WASHINGTON (Reuters) — U.S. job growth rose solidly in January and wages rebounded strongly, a show of underlying strength in the economy that puts a mid-year interest rate increase from the Federal Reserve back on the table.
Nonfarm payrolls increased 257,000 last month, the Labor Department said on Friday. Data for November and December was revised to show a whopping 147,000 more jobs created than previously reported, bolstering views consumers will have enough muscle to carry the economy through rough seas.
At 423,000, November's payroll gains were the largest since May 2010, when employment was boosted by government hiring for the population count.
While the unemployment rate rose one-tenth of a percentage point to 5.7 per cent, that was because the labour force increased, a sign of confidence in the jobs market.
January marked the 11th straight month of job gains above 200,000, the longest streak since 1994.
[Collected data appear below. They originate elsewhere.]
{"compound": "Ti₂AlN MAX phase", "method": "DFT-PBEsol", "N(E) within ~0.2 eV of E_F [states/eV per atom]": 0.459}
{"compound": "In2Ga2N3As", "space_group": "P3m1", "system": "at 4 GPa", "method": "DFT (LDA)", "remark": "doubtful: the k-mesh, or the interpolation on it, may be too coarse", "N(E) within ~0.2 eV of E_F [states/eV per atom]": 0.211}
{"compound": "SrZrCo₄As₄", "space_group": "No. 12", "system": "AFM stacking of FM (110) layers", "method": "DFT-PBE", "N(E) within ~0.2 eV of E_F [states/eV per atom]": 1.178, "largest on-site spin moment [Bohr magnetons]": 0.001}
{"compound": "ZrMoSe3Te", "space_group": "P3m1", "system": "-2.4% biaxial strain in the (0001) plane, other dimensions held", "method": "rev-vdW-DF2", "N(E) within ~0.2 eV of E_F [states/eV per atom]": 0.637, "elastic strain energy [meV atom⁻¹]": 10.83, "avg. in-plane stress (+ = tension) [GPa]": -3.094}
{"compound": "ordered Nb₀.₅Ta₀.₅Si", "space_group": "No. 65", "method": "DFT (r2SCAN)", "remark": "doubtful", "N(E) within ~0.2 eV of E_F [states/eV per atom]": 0.435}
{"compound": "ordered Hf₀.₂₅Ti₀.₇₅Si", "space_group": "No. 6", "system": "uniaxial strain ∥ [100]: -1.5%", "method": "WC", "N(E) within ~0.2 eV of E_F [states/eV per atom]": 0.277}
{"compound": "ordered Ge₀.₆₂₅Sn₀.₃₇₅", "space_group": "No. 156", "system": "(112̄0) in-plane biaxial strain of -3%", "method": "PBE+D3", "N(E) within ~0.2 eV of E_F [states/eV per atom]": 0.089, "elastic strain energy [meV atom⁻¹]": 17.70, "avg. in-plane stress (+ = tension) [GPa]": -3.382}
{"compound": "TiPdGe", "space_group": "No. 189", "system": "cell parameters taken from TiCoGe", "method": "AM05", "N(E) within ~0.2 eV of E_F [states/eV per atom]": 0.552}
{"compound": "AuNi₂Sn", "space_group": "No. 225", "method": "DFT-PBEsol", "N(E) within ~0.2 eV of E_F [states/eV per atom]": 0.525, "⟨v_F⟩ [10⁵ m/s]": 6.673}
{"compound": "InSbS₄", "space_group": "No. 65", "system": "pressure: 6 GPa", "method": "DFT-PBEsol", "remark": "doubtful", "N(E) within ~0.2 eV of E_F [states/eV per atom]": 0.162}
{"compound": "Ca2RuTaO6", "space_group": "P4/mmm", "system": "at 12 GPa", "method": "DFT-PBEsol", "N(E) within ~0.2 eV of E_F [states/eV per atom]": 0.300, "near-E_F spin polarization [%]": -19.19, "largest on-site spin moment [Bohr magnetons]": 0.618}
{"compound": "Ga2Al2N3As", "space_group": "Cm", "system": "+1.5% uniaxial strain along [001]", "method": "DFT (r2SCAN)", "N(E) within ~0.2 eV of E_F [states/eV per atom]": 0.057}
{"compound": "CsCl-type LiPd", "space_group": "No. 221", "method": "DFT (r2SCAN)", "N(E) within ~0.2 eV of E_F [states/eV per atom]": 0.281}
{"compound": "HfNbCr₂Mo₄", "space_group": "No. 123", "method": "DFT-PBEsol", "remark": "doubtful: the average over energy may be far from the value at the Fermi level itself, and can even change the other way", "N(E) within ~0.2 eV of E_F [states/eV per atom]": 0.682}
{"compound": "MgGaCH", "space_group": "No. 123", "method": "rSCAN", "N(E) within ~0.2 eV of E_F [states/eV per atom]": 0.112}
{"compound": "WReSe₄", "system": "free-standing 2D crystal, under an in-plane biaxial strain of +2.4%", "method": "DFT (LDA)", "N(E) within ~0.2 eV of E_F [states/eV per atom]": 0.388}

Calculated properties

Task: estimate the HSE result for K2Te (P4/nmm).
Answer: formation energy per atom -1.08 eV/atom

According to phonons alone in r2SCAN, at 300 K, Y₂PSe (P4/mmm) has an electron MFP at 300 K from r²SCAN of 10.1 nm. At the r²SCAN level, Lu₂RhPd (Fm-3m) shows a total magnetic moment per atom of 0.0 μB/atom. According to HSE06, cubic KBH₄ (F-43m) has a theoretical minimum vertical gap between the valence and conduction bands of 7.68 eV. At the r²SCAN level, Li₅H₄F (R3m) shows a theoretical minimum vertical gap between the valence and conduction bands of 4.84 eV. At the r²SCAN level, NaLiSiS₃ (Cc) shows a D_calc of 1.97 g/cm³ and an E_coh of 3.88 eV atom⁻¹. At the r2SCAN+rVV10 level, MgGa₂I₈ (C2/m) shows a D_calc of 4.54 g/cm³, an energy relative to the most stable decomposition products of 6 meV atom⁻¹ and an E_coh of 2.50 eV atom⁻¹. According to r²SCAN, RbTaO₂(OH)₂ (Pnma) has an atomic volume of 11 Å3/atom. At the r²SCAN level, Li3Si (Fm-3m) shows an enthalpy of formation of -0.2 eV atom⁻¹. At the r²SCAN level, Fe₇SnN₂ (I-42m) (remark: the magnetic order is undecided) shows a maximum on-site magnetic moment of 3.10 μB, a saturation magnetisation μ_0M_s of 0.00 T, an absolute value of the spin polarization at EF of 0.0 % and an energy of the lowest non-ferromagnetic order relative to the ferromagnetic state of -8 meV per magnetic atom. According to r²SCAN, NiTe2 (Pa-3) has a total magnetic moment per atom of 0.0 μB/atom. At the r2SCAN+rVV10, averaged at 300 K level, KCu3Se2 (C2/m) shows an average hole effective mass of 0.67 m_0. At the r2SCAN+rVV10 level, Cs₂TlSb₃O₆ (C2) shows an enthalpy of formation of -1.5 eV atom⁻¹. At the r²SCAN level, PtCd₂ (P4/mmm) shows a total magnetic moment per atom of 0.0 μB/atom. At the PBE level, BaYInTe₃ (Imm2) shows a hole effective mass in the heaviest direction of 1.23 m_0, a density of states effective mass of holes mdh of 0.77 m_0, an energy separation to the next band at the valence band maximum of 1.15 eV and a minimum VB1–VB2 splitting over states near the VBM of 1.01 eV. At the r²SCAN level, LiZrPt₂ (P4/mmm) shows a D_calc of 12.57 g/cm³, an energy relative to the most stable decomposition products of 32 meV atom⁻¹, an E_coh of 5.61 eV atom⁻¹ and a D(EF) of 0.31 per eV per atom. At the optB86b-vdW level, NaTaNbSe₄ (P3m1) shows an enthalpy of formation of -0.9 eV atom⁻¹. According to r2SCAN, of the electrons alone, at long wavelengths, BaSnF6 (R-3) has a refractive index of 1.525 and an optical anisotropy Δn of 0.030. According to r²SCAN, Mo₂B₃ (P6₃/mmc) has a D_calc of 7.27 g/cm³, an E_coh of 6.14 eV atom⁻¹ and a D(EF) of 0.456 per eV per atom. According to r²SCAN, Na₂Ag (I4/mcm) has a D_calc of 3.21 g/cm³, an energy relative to the most stable decomposition products of 29 meV atom⁻¹ and a D(EF) of 0.31 per eV per atom. According to HSE06, Li₂SrGeO₄ (I-42m) has a total magnetic moment per atom of 0.0 μB/atom. At the r²SCAN level, scheelite-type CaMoO4 (I41/a) shows a hole effective mass in the heaviest direction of 16.62 m_0, an energy separation to the next band at the valence band maximum of 0.00 eV, a minimum energy separation to the next conduction band for states near the CBM of 0.22 eV and a minimum VB1–VB2 splitting over states near the VBM of 0.00 eV. At the phonons alone in PBEsol, at 300 K level, cubic TiH₂ shows an electronic mean free path ℓ at T = 300 K of 2.4 nm. At the r²SCAN level, CaCu₂O₃ (Pmmn) shows a current spin polarization (I_maj − I_min)/(I_maj + I_min) of 0.0 %, a smallest principal value of the plasma frequency tensor of 0.27 eV, a maximum plasma frequency over all directions of 6.65 eV, a resistivity–mean free path product of 17.2 10⁻¹⁶ Ω m², a ρλ along the best axis of 5.8 10⁻¹⁶ Ω m² and a root-mean-square Fermi speed ⟨v_F²⟩^(1/2) of 5.19 10⁵ m/s. According to HSE06, CsPbClF₂ (Cm) has a theoretical band gap of 4.4 eV.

Computed values

At the r²SCAN level, ThPu₂C₂ in R3̄m, #166 shows a mean Th Bader volume of 20.7 Å³, a mean Pu Bader volume of 28.9 Å³ and a mean C Bader volume of 15.1 Å³.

r²SCAN run on barium tungstate (BaWO₄) (C2/c, #15), Cl_O defect, 1 in 16 finished: substitution energy = 3.16 eV
LDA run on Mg₄Se₃S (Pm3̄m, #221), Cl_S defect, 1 in 4 (remark: doubtful: it includes the strain energy of another functional's geometry) finished: substitution energy = 0.66 eV
MACE-MPA-0 (machine-learned potential) run on Ga₂SeS (P6̄m2, #187), Bi_S defect, 1 in 8 (remark: doubtful: it includes the strain energy of another functional's geometry) finished: substitution energy = 1.94 eV
PBEsol run on Na₃AsSe₃ (P2₁3, #198), S_Se defect, 1 in 12 finished: substitution energy = -0.19 eV
LDA run on Mo₂SSe₂Te (P3m1, #156), Sb_Te defect, under +1.6% of biaxial strain in the (0001) plane, 1 in 4 finished: substitution energy = 1.00 eV
PET-OMAD-S (machine-learned potential) run on silicon phosphide (SiP), Se_P defect (site 3 of 3) in a sheet, 1 in 18 finished: substitution energy = 0.26 eV
revPBE run on cubic Laves phase Be₂Cu, Ni_Cu defect, 1 in 8 finished: substitution energy = -0.67 eV
PBE run on Cd4S3Se (R-3m), Br substituting for S (site 2 of 2), 1 in 12 (remark: doubtful: it includes the strain energy of another functional's geometry) finished: substitution energy = -0.31 eV
MACE-MPA-0 (machine-learned potential) run on cubic boron phosphide, Ge_P defect, 1 in 27 finished: substitution energy = 1.65 eV
rev-vdW-DF2 run on CdHg₂ZnTe₄ (I4̄, #82), Bi_Cd defect, 1 in 4 (remark: doubtful: it includes the strain energy of another functional's geometry) finished: substitution energy = 1.67 eV
PBEsol run on TiPdSi₂ (Pmn2₁, #31), Ge_Si defect (next to 4 Pd, 4 Si and 3 Ti), 1 in 16 finished: substitution energy = 0.43 eV
PET-MAD-S 1.6 (machine-learned potential) run on MgCdHgS₃ (P3m1, #156), In_Hg defect, 1 in 4 finished: substitution energy = -0.93 eV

* oxygen on Rh(111), after 1000 L of O2 at 250 K: kinetic Monte Carlo on r²SCAN (VASP, hop ceiling: 10) oxygen surface coverage 0.49 ML
* O* on Pt_ML/Ru(0001) after O2 exposure (10 L, T = 450 K): kinetic Monte Carlo on the mean of r²SCAN and BEEF-vdW oxygen surface coverage 0.00 ML
* O/Pd(111) system after a total O2 exposure of 30 L at T = 400 K: kinetic Monte Carlo on PET-MAD (a learned potential) oxygen surface coverage 0.62 ML
* O/Ru(0001) system after a total O2 exposure of 10 L at T = 300 K: kinetic Monte Carlo on BEEF-vdW (VASP) oxygen surface coverage 0.68 ML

Economists polled by Reuters had forecast hiring increasing 234,000 last month and the unemployment rate holding steady at 5.6 per cent.
The continued improvement in the labour market comes despite the economy slowing. Sputtering growth overseas and lower oil prices have weighed on exports and business investment.
Wages increased 12 cents last month after falling five cents in December. That took the year-on-year gain to 2.2 per cent, the largest since August.
Interest rate hike expectations had been dialed back to September in the wake of December's surprise drop in wages.
The Fed last week ramped up its assessment of the labour market. Brisk job gains and the improvement in wages could harden expectations of a June policy tightening.
The pick-up in wages is likely to combine with lower oil prices to provide a massive tailwind for consumer spending and keep the economy growing at a fairly healthy clip, despite the global turmoil.
Growth braked to a 2.6 per cent annual rate in the fourth quarter.
While several states put in place higher minimum wages last month, that likely had a minimal impact on wages. Economists say roughly three million workers may have been affected, accounting for just three per cent of the private sector's more than 118 million employees.
The government revised payroll employment, hours and earnings figures dating back to 2010. The level of employment in March 2014 was 91,000 higher than previously estimated.
A new population estimate that will be used to adjust the figures from its household survey was also introduced. That survey is used to determine the number of unemployed and the size of the workforce.
Away from the firmer wages and job growth, the labor force participation rate, or the share of working-age Americans who are employed or at least looking for a job, rose two-tenths of percentage point to 62.9 per cent, a sign of confidence in the jobs market.
A broad measure of joblessness that includes people who want to work but have given up searching and those working part-time because they cannot find full-time employment rose to 11.3 per cent from 11.2 per cent in December.
In January, private payrolls increased 267,000. November and December private employment was revised higher. Private payroll gains in November were the largest since September 1997.
Manufacturing added 22,000 jobs in January. Construction payrolls increased 39,000 after rising 44,000 in December.
Retail employment increased 45,900 after braking sharply in December. The only areas of weakness were government, where payrolls fell 10,000, and transportation employment which dropped 8,600, the first drop since last February.
Temporary help fell 4,100, the first drop in a year.
The average workweek was steady at 34.6 hours.